Harold Macmillan, Mosleyite?

"In the same year--1929--that Dorothy began her liaison with Boothby, Macmillan suffered another disaster--the loss of his Stockton seat in the general election which brought Ramsay MacDonald back to the premiership. He subsequently narrowly avoided a far worse fate--that of becoming a close associate of Sir Oswald Mosley. In May, 1930 Mosley resigned as a minister in the Labour government because of its failure to tackle unemployment. Macmillan immediately fired off a letter to *The Times,* warmly supporting Mosley's action. When Mosley subsequently founded his New Party, pledged to a planned economy, this strongly appealed to Macmillan who seriously considered defecting from the Tories. He drew back at the last moment, saving himself from probable electoral humiliation at the subsequent general election and from the taint of having been a fellow traveller of Mosley in the early stages of his headlong flight into fascism. Instead, Macmillan, having unsuccessfully flirted with the possibility of fighting a safe Tory seat in the south-east, stuck to Stockton, which he easily regained in the landslide election of October 1931." Dick Leonard, *A Century of Premiers: Salisbury to Blair* (2005), p. 214.

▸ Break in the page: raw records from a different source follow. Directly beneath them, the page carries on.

| Compound | Space group | Case | Method | Remark | Result |
|---|---|---|---|---|---|
| Ru | P63/mmc | dilute Cr solute | ML-r2SCAN | - | solution enthalpy referenced to the pure solute element 0.19 eV |
| Cr₂MnTe₄ | Cm | - | ML-r2SCAN | - | free-carrier plasma frequency 1.82 eV |
| NaIn(PO₄)F | C2/c | - | ML-r2SCAN | - | low-frequency dielectric constant 8.9 |
| RaCaZn2Se4 | P21/c | - | ML-r2SCAN and r2SCAN+rVV10 | - | high-frequency dielectric constant ε∞ 5.72 |
| Cs₃GaP₂ | Ibam | (1 0 0) surface | ML-r2SCAN | - | valence band maximum below the vacuum level 1.50 eV |
| AcOI | P4/nmm | - | ML-r2SCAN | without LO-TO splitting | highest-frequency Γ mode without LO–TO splitting 422 cm-1 |
| a-Si₂₆.₁Mg₁₀.₅B₅.₅O₃₁.₈N₂₆.₁ | - | - | ML-r2SCAN+rVV10 | a learned potential made the glass | ΔEf -2.03 eV per atom |
| Cs₂HfW₂SeO₁₂ | C2/m | (0 1 0) surface | ML-r2SCAN | - | surface energy 0.75 J/m^2 |
| Ta₃Bi gate electrode on ZrO₂ | - | - | ML-r2SCAN | a learned potential made the glass; this method failed a lab check | EWF 4.11 eV |
| TaSb₂(20-1)/AlN(10-10) interface | - | - | ML-r2SCAN+rVV10 with HSE06 band edges | this method failed a lab check | Schottky barrier to the conduction band 2.83 eV |
| SrC₂ | C2/c | - | ML-r2SCAN | - | low-frequency dielectric constant 8.1 |
| pyrochlore Bi₂Os₂O₇ | - | (2 1 0) surface | ML-PBEsol | - | vacuum work function 4.52 eV |
| amorphous P0.8Mg0.2O1.6N0.4 on GaN | - | - | ML-r2SCAN with hybrid band edges | a learned potential made the glass; this method failed a lab check | conduction band offset (P₀.₈Mg₀.₂O₁.₆N₀.₄ relative to GaN) 4.17 eV |
| Ba₁₂InC₁₈H₄ | C2/m | - | ML-r2SCAN+rVV10 | - | bulk modulus B0 45.6 GPa |
| P42/mnm IrO2(110) on Pa-3 MgTe2(100) | - | - | ML-r2SCAN+rVV10 with HSE06 band edges | this method failed a lab check | Schottky barrier to the conduction band 1.32 eV |
| Ca₄Gd₄Cu₃O₁₅ | P1 | - | ML-HSE06, on the structure from r2SCAN | - | high-frequency dielectric constant ε∞ 6.04 |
# Surrogate-model predictions for known or invented materials

Ca2Zr2N2S3 (C2/m) by ML-DFT-r2SCAN => shear modulus μ 48.2 GPa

Estimates, from a fitted model

Cl4SeW has an ML-estimated bandgap of 2.07 electronvolts at room temperature.
Sm1.84Co0.16Te3 has an ML-estimated bandgap of 0.55 electronvolts at room temperature.
Sc0.85Rh0.15PO4 has an ML-estimated bandgap of 3.13 electronvolts at room temperature.
KLaV0.03Ti0.97O4 has an ML-estimated bandgap of 4.35 electronvolts at room temperature.
Ge0.6Te0.2Pb0.4Se0.8 has an ML-estimated bandgap of 1.05 electronvolts at room temperature.
PrYbSe2.88S0.12 has an ML-estimated bandgap of 1.47 electronvolts at room temperature.
Bi1.2Ba2.538Sr0.162TaO7.35 has an ML-estimated bandgap of 4.16 electronvolts at room temperature.
Hf2La2Se2O5 has an ML-estimated bandgap of 2.87 electronvolts at room temperature.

YIn2O3ClF2 in Pbcm / ML-r2SCAN+rVV10 / incompressibility 93 GPa
Li4NiSeO6 in C2, (11-2) surface, from the bulk band edges / ML-r2SCAN / ionisation energy 5.8 eV
two-layer Mo6AgTe6 / ML-r2SCAN+rVV10 (remark: this method failed a lab check) / work of separation 0.35 J m-2
a-Ge30As37Te33 / ML-r2SCAN (remark: a learned potential made the glass) / dielectric constant κ (static) 22
amorphous 64.3SnO2·33.7GeO2·2In2O3 / ML-r2SCAN (remark: a learned potential made the glass) / dielectric constant κ (static) 13
CsTaB2O6 in Pmn2_1, nitrogen incorporated on the oxygen sublattice / ML-HSE06 (remark: further charges may be stable) / (0/-) thermodynamic transition level above the valence band edge 2.4 eV
Cu2SiS3(010)/cubic CdSe(100) junction / ML-r2SCAN+rVV10 with HSE06 band edges / valence band offset (Cu2SiS3 relative to CdSe) 0.3 eV
CdP2(010) covered by Pd(100) / ML-r2SCAN+rVV10 with HSE06 band edges (remark: this method failed a lab check) / Schottky barrier height for electrons 1.3 eV
Th3ZrGe4(01-18) surface in R-3m / ML-RPBE / RPBE adsorption energy of N -1.0 eV
RbAt3 in Pnma, evaluated at temperature T = 300 K / ML-r2SCAN+rVV10 / phonon thermal conductivity of the isotopically pure crystal 0.26 W m-1 K-1
LaMgPt4Al2 in R-3m / ML-r2SCAN / bulk resistivity at room temperature 16 uOhm cm
amorphous Cu60Ga40 oxide / ML-r2SCAN+rVV10 (remark: a learned potential made the glass) / density (d) 5.4 g/cc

Suppose Macmillan does indeed become a Mosleyite candidate for Parliament in 1931 (and loses, as they all did). Now the first thing to say is that of course Macmillan's flirtation with Mosley will be short-lived. "Blackshirt Harold" is ASB territory. Macmillan will never follow Mosley into the swamp of fascism and anti-semitism. He will likely seek to rejoin the Conservative Party. (Given his concerns about unemploynent and his desire to use government to combat it--he favored not only expanded public works but the nationalization of the mining industry--Macmillan might seem a possible recruit for Labour. But in OTL when Frank Pakenham, later Lord Longford, a Tory who had switched to Labour, tried to persuade Macmillan to follow suit, he replied that "When I consider the prospect of associating with your wild young men of the Left, I have to remember that I am a very rich man." Leonard, p. 214. But perhaps a Macmillan who felt that he had burned his bridges with the Tories in 1931 might look more favorably on joining Labour? Even in OTL, Macmillan in 1936 floated the idea of a center party, which, he suggested, should be led by Labour's Herbert Morrison.) But however short-lived the flirtation, it would presumably keep him out of Parliament until at least 1935, and there is the question of whether the Conservatives--who even in OTL had grave doubts about him because of his independence and "left-wing" economic views [1]--would ever allow him to reach high office.

[1] Though he preferred to call them *The Middle Way* (the title of his book, published in 1938).